(Assignment) Among the records below, find the line that has "HfZrS3Se (Pm), -1%"; from there, give the lines again exactly, and stop after the line that has "Task: estimate the r2SCAN".

···

Zn2As3Br (C2/c) by TASK → CBM effective mass 0.32 m0
Rb2AuCuTe2 (C2/m) by PBEsol → isotropic aggregate VS 0.907 km s⁻¹, Debye temperature from elastic constants 90.52 K
Ta5Pt (Cmmm), on the lattice of V5Pt by r2SCAN → frequency of the lowest Γ-point optical mode (negative values denote imaginary frequencies) 125.7 cm⁻¹
Sn3InO (Pm-3m) by HSE06 → mean atomic volume 22.9 Å³/atom
InMgF3 (Pm-3m) by r2SCAN → calculated smallest valence-to-conduction band gap at the same k-point 3.424 eV
Al3B2As5 (R3m) by SevenNet-l3i5 (machine-learned potential) (remark: without LO-TO splitting) → top zone-centre optical mode 628 cm⁻¹
GeSiC2 (P-6m2), +1% uniaxial strain along [11-20] by GFN1-xTB (tight binding) → strain energy Es 1.710 meV per atom, uniaxial stress (+ tensile, − compressive) 3.015 GPa
HfNbPd (P4/nmm), on the lattice of HfNbAg by HSE06 → calculated energy gap 0.00 eV
TiMo3 (Fm-3m) by r2SCAN-L → mean atomic volume 15.7 Å³/atom
In2Al2N3Sb (Pm) by PET-OMat-S (machine-learned potential) → mean atomic volume 17.0 Å³/atom
TiNbAs (P4/nmm) by PBEsol (remark: without LO-TO splitting) → top zone-centre optical mode 310 cm⁻¹
TiSnS2Se2 (Pm), at 6 GPa by rVV10 → frequency of the lowest Γ-point optical mode (negative values denote imaginary frequencies) 64.42 cm⁻¹
Cd2Fe3Si (R-3m) by HSE12s → DOS near EF (about ±0.2 eV) 0.240 states/eV per atom, spin polarisation of the electronic states near the Fermi level -7.06 %, highest spin moment of any atom 3.161 μB
In2AlGaS4 (P1) by HSE06 → CBM effective mass 0.39 m0
MgHgS2 (P-4m2), -2% uniaxial strain along [100] by HSE06 → calculated energy gap 1.93 eV
AlGa3GeSb2Te (Cm) by PBEsol → Voigt–Reuss–Hill shear modulus 29.97 GPa, Young's modulus (Voigt–Reuss–Hill average) 75.36 GPa, largest normal-mode wavenumber at the simulation cell's Brillouin-zone center 343.9 cm⁻¹, Ga4GeSb2Te–Al4GeSb2Te mixing energy (I-42m endmembers as reference) 1.732 meV per atom, VRH Poisson's ratio 0.257, vL (polycrystal) 4.231 km s⁻¹
HfZrS3Se (Pm), -1% uniaxial strain along [001] by rVV10 → strain energy Es 0.884 meV per atom, uniaxial stress (+ tensile, − compressive) -1.194 GPa
zincblende SiGe (F-43m), +3.6% uniaxial strain along [001], other dimensions held by HSE06 → calculated energy gap 0.94 eV; vs lab value: Si0.5Ge0.5 (alloy, amorphous): optical gap 1.43 eV (film, hydrogenated a-Si,Ge:H, about 50 at.% Ge, magnetron sputtered, Tauc plot)
Sr2Pb4Sb3As (Cm) by N12-SX → calculated energy gap 0.33 eV
In2BiAs (I-42d) by LDA → mean atomic volume 31.4 Å³/atom
ThSe2Cl2 (C2/m), -1.5% biaxial strain in the (001) plane by r2SCAN+D3(BJ) → lattice parameter a 6.840 Å, b 13.15 Å, lattice constant c 6.893 Å, ρ 5.269 g/cm3, average nearest-neighbor distance ⟨dNN⟩ 2.607 Å, shortest Cl–X distance (X in the first shell) 2.769 Å
Mg4CdTe5 (R3m) by PBEsol → CBM effective mass 0.14 m0
NiCu2 (I4/mmm) by BEEF-vdW → mean atomic volume 11.8 Å³/atom
TaMo4 (R-3m) by r2SCAN → frequency of the lowest Γ-point optical mode (negative values denote imaginary frequencies) 180.0 cm⁻¹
Task: estimate the r2SCAN result for the (100) surface plane of AlGaSe$_{4}$Sr in #125 (3.8 Å thin film).
Answer: IP 6.00 eV

Q: What does PBEsol give for the (110) surface plane of MgSe$_{2}$Zn in #122 (6.2 Å thin film)?
A: The IP is 5.87 eV.

Task: estimate the HISS result for the (010) surface of SrZn2F6 in C2/m (8.0 Å film).
Answer: IP 9.76 eV

Q: What does HSE03+SOC give for the (11-20) surface of Y2CF2 in P-3m1 (5.4 Å film)?
A: The IP is 3.05 eV.

Q: What does BEEF-vdW give for the (110) surface plane of CrCs$_{4}$Te$_{4}$ in #121 (10.6 Å thin film)?
A: The IP is 3.73 eV.

Q: What does HSE03+SOC give for the (10$\bar{1}$0) surface plane of KRhTe$_{2}$ in #164 (17.7 Å thin film)?
A: The IP is 3.91 eV.

Q: What does r2SCAN give for the (010) surface plane of AgCd$_{2}$GaSe$_{4}$ in #8 (4.2 Å thin film)?
A: The IP is 5.86 eV.

Q: What does TASK give for the (11$\bar{2}$0) surface plane of CdMgSe$_{3}$Zn in #156 (6.2 Å thin film)?
A: The IP is 6.01 eV.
{"formula": "(11-20) Ga₂Zn₂Ca₂Ba surface", "sg": "R-3m, #166", "case": "film thickness 4.5 Å", "xc": "PBEsol", "calculated band gap [eV]": 0.00}
{"formula": "Ti2WCu4Al", "sg": "P21/m", "xc": "AM05", "calculated band gap [eV]": 0.00}
{"formula": "Cd₃Sn₂SeTe₄", "sg": "I4/mmm, #139", "xc": "HSE06", "calculated band gap [eV]": 0.00}
{"formula": "HfZrW4", "sg": "F-43m", "xc": "HSE12s", "calculated band gap [eV]": 0.00}
{"formula": "(100) Mn₂ZrB₂ surface", "sg": "I4/mmm, #139", "case": "film thickness 6.7 Å", "xc": "r2SCAN", "calculated band gap [eV]": 0.00}
{"formula": "Fe5Co6Si", "sg": "Immm", "case": "(001) surface, 5.9 Å film", "xc": "HSE06", "calculated band gap [eV]": 0.00}
{"formula": "In5GaAs2Sb4", "sg": "C2", "case": "(100) surface, 6.7 Å film", "xc": "PBEsol", "calculated band gap [eV]": 0.27}
{"formula": "La₄H₃F₉", "sg": "Cm, #8", "xc": "HSE06", "calculated band gap [eV]": 5.95}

1. unsupported (100) nanosheet comprising 8 cationic layers of orthorhombic Pca21-HfO2, polar axis along c, clean surfaces: r2SCAN+rVV10 (remark: not checked against measurements) average net cation charge from Bader analysis in cation layer 1 from the surface, mean of both surfaces 2.58 e, average net cation charge from Bader analysis in cation layer 2 from the surface, mean of both surfaces 2.65 e, average net cation charge from Bader analysis in cation layer 3 from the surface, mean of both surfaces 2.66 e, average net cation charge from Bader analysis in cation layer 4 from the surface, mean of both surfaces 2.66 e
2. substrate-free Hf0.5Zr0.5O2 film 8 cation layers thick, cut parallel to the (112) plane of the tetragonal P42/nmc crystal, indexing cell: 3.6 × 3.6 × 5.2 Å, cation order: alternating Hf/Zr planes, adsorbates: none: r2SCAN+rVV10 (remark: not checked against measurements; the film left that phase as it relaxed, and what it became depends on the search) average net cation charge from Bader analysis in cation layer 1 from the surface, mean of both surfaces 2.59 e, average net cation charge from Bader analysis in cation layer 2 from the surface, mean of both surfaces 2.66 e, average net cation charge from Bader analysis in cation layer 3 from the surface, mean of both surfaces 2.67 e, average net cation charge from Bader analysis in cation layer 4 from the surface, mean of both surfaces 2.67 e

{"formula": "MoCaSr2O6", "sg": "P21/c, No. 14", "xc": "HSE06", "calculated smallest direct gap [eV]": 3.83, "calculated E_g (with SOC) [eV]": 3.78, "lab value": "band gap 2.7 eV (powder, diffuse reflectance), optical gap 2.7 eV (at room temperature, from the onset of optical absorption)"}
{"formula": "Hf3SnO2(AsO4)4", "sg": "Cm", "xc": "HSE06", "calculated smallest direct gap [eV]": 4.96, "calculated E_g (with SOC) [eV]": 4.85}
{"formula": "bismuth dioxide (BiO2)", "sg": "Pna21, No. 33", "xc": "HSE06", "calculated smallest direct gap [eV]": 2.32, "lab value": "BiO2 (monoclinic, C2/c): optical gap 2.0 eV (powder, UV-Vis diffuse reflectance)"}
{"formula": "TcP", "sg": "P213, No. 198", "case": "NSP calculation", "xc": "r2SCAN", "calculated smallest direct gap [eV]": 1.10}
{"formula": "Ca2Sr2BaSi2N6", "sg": "C2/c, No. 15", "xc": "HSE06", "calculated smallest direct gap [eV]": 2.92, "calculated E_g (with SOC) [eV]": 2.80}
{"formula": "silver sulfide (Ag2S)", "sg": "Cmcm, No. 63", "xc": "HSEsol", "calculated smallest direct gap [eV]": 2.00, "calculated E_g (with SOC) [eV]": 1.98, "ρ_calc [g cm⁻³]": 6.73, "lab value": "Ag2S (P21/c): density 7.3 g/cm³ (293 to 298 K); Ag2S (monoclinic, P21/c): band gap 1.0 eV; Ag2S (α, monoclinic): band gap 1.0 eV (298 K, approximate)"}
{"formula": "GdSnTaO6", "sg": "P21/c", "xc": "HSE06", "calculated smallest direct gap [eV]": 4.65}
{"formula": "Na3GaO(O2)2", "sg": "P-1", "xc": "HSE06", "calculated smallest direct gap [eV]": 4.62, "calculated E_g (with SOC) [eV]": 4.43}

···

(Answer section)
HfZrS3Se (Pm), -1% uniaxial strain along [001] by rVV10 → strain energy Es 0.884 meV per atom, uniaxial stress (+ tensile, − compressive) -1.194 GPa
zincblende SiGe (F-43m), +3.6% uniaxial strain along [001], other dimensions held by HSE06 → calculated energy gap 0.94 eV; vs lab value: Si0.5Ge0.5 (alloy, amorphous): optical gap 1.43 eV (film, hydrogenated a-Si,Ge:H, about 50 at.% Ge, magnetron sputtered, Tauc plot)
Sr2Pb4Sb3As (Cm) by N12-SX → calculated energy gap 0.33 eV
In2BiAs (I-42d) by LDA → mean atomic volume 31.4 Å³/atom
ThSe2Cl2 (C2/m), -1.5% biaxial strain in the (001) plane by r2SCAN+D3(BJ) → lattice parameter a 6.840 Å, b 13.15 Å, lattice constant c 6.893 Å, ρ 5.269 g/cm3, average nearest-neighbor distance ⟨dNN⟩ 2.607 Å, shortest Cl–X distance (X in the first shell) 2.769 Å
Mg4CdTe5 (R3m) by PBEsol → CBM effective mass 0.14 m0
NiCu2 (I4/mmm) by BEEF-vdW → mean atomic volume 11.8 Å³/atom
TaMo4 (R-3m) by r2SCAN → frequency of the lowest Γ-point optical mode (negative values denote imaginary frequencies) 180.0 cm⁻¹
Task: estimate the r2SCAN result for the (100) surface plane of AlGaSe$_{4}$Sr in #125 (3.8 Å thin film).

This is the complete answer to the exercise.